Maple Ridge posts videos of its council and committee meetings two or three days after they take place, depending on staff workload.

Shaw Cable shows tapes of council meetings on the following Saturday and Monday.

Council workshops, which take place in the smaller Blaney Room on Monday mornings, are usually the centre of more lively debate and during which voting also takes place, but are neither taped nor livestreamed.

“Just to do it for the sake of putting it up there and the quality is grainy … or the sound’s not great, that doesn’t do any good either,” Daykin said.

Council’s regular chambers have a good sound system, but “to get that similar capability in the Blaney Room, I don’t know.”

Staff are looking at equipping the Blaney Room with microphones, although council voted down a motion in November by Coun. Corisa Bell to move workshops to council chambers until sound equipment is installed in the former.

The district’s policy on recording council meetings drew controversy last year when the district edited a June committee meeting video because of what it called privacy issues.

Bell favours livestreaming of meetings.

“We should just be implementing it,” she said.

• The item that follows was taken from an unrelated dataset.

{"formula": "aqueous [Cd(C2O4)(H2O)4] complex", "case": "octahedral, singlet, ligand bound by 2 carboxyl O; ligand, in any protonation state: oxalate", "xc": "ωB97M-V/SMD//B3LYP-D4 with 12 explicit outer waters", "net intrinsic atomic orbital charge of the outer-sphere water molecules [e]": 0.14}
{"formula": "H2O2-mediated Ge–O bond scission in the SiGe model cluster GeH2(SiH3)-OH in water without cleavage of the etchant's O–O bond", "case": "3 further explicit waters, etchant at 1 mol/L, associative path", "xc": "ωB97M-V/SMD//B3LYP-D4", "remark": "this method missed its lab check", "ΔG‡ at 25 °C (maximum rise in G from the reactants or any prior minimum) [kJ mol⁻¹]": 93.6, "log10 of the reaction rate per bond in 1/s from the Eyring equation at 25 °C with 1 M etchant": -3.6, "per-bond log_10(k_TST/L mol⁻¹ s⁻¹) at 25 °C in the dilute limit": -3.6}
{"formula": "a-ZrSiO4", "case": "reaction Si-O + H2O → Si-OH + H-O of one molecule with one Si-O bond, at one 1.62 Å bond picked for a low product, with the attacked Si bonded to 4 O, and the leaving O to 1 Si and 2 Zr at angles of 90° and 171° to the bond, with the molecule beside it, before it reacts", "xc": "r2SCAN+rVV10", "remark": "a learned potential made the glass; other bonds change too", "Bader effective charge of the Si being attacked [e]": 3.23, "partial charge (Bader) on the leaving O [e]": -1.48, "Bader charge of the oxygen from the molecule [e]": -1.33, "atoms-in-molecules (AIM) net charge of the transferred hydrogen [e]": 0.67}
{"formula": "PtSi(011) (Si termination, axes b < a < c) with a CH2CHCH2 adlayer", "case": "1.58 nm² cell", "xc": "optB88-vdW//rev-vdW-DF2", "remark": "not checked against measurements", "average formation energy per adsorbed species at 6.3 per square nanometre, relative to CH4 and H2 in the gas phase [eV]": 2.44}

People might become more engaged in politics if they had the ability to participate, she added.

Bell also wants workshop meetings livestreamed or recorded.

“I don’t understand why would you not want to have the meetings recorded.”

In the meantime, she is recording workshops on her cellphone. Some councillors initially objected to that.

“People say all sorts of stuff at workshop,” said Bell. “By the time you get to council, it’s all filtered. It’s very important the public understands what happens at workshop.”

Politicians should be held accountable for what they say, which is difficult if there is no recording of the meeting and minutes record only the voting decisions, Bell added.

In Pitt Meadows, livestreaming council meetings has occurred since 2009, using the video feed from Shaw Cable.

“We’ve been doing it for a while,” said Pitt Meadows Mayor Deb Walters.

“I think it’s great because then people can watch council whenever they want to.”

Councillors were a bit apprehensive at first, she noted, but then councillors are in front of the Shaw cameras anyways.

“Allowing people access to our meetings I think is a good thing.

“I think it’s the wave of the future and I’m really surprised municipalities are not jumping on board. Allowing people access to our meetings, as long as it’s not in-camera, I think is a good thing.”

The city is also looking at using a webcam to broadcast its meetings, and live stream its committee meetings.

Port Coquitlam, Port Moody, Coquitlam, Abbotsford, Surrey, the city and district of North Vancouver, Langley city and township, Chilliwack, Burnaby and Vancouver all livestream their council meetings.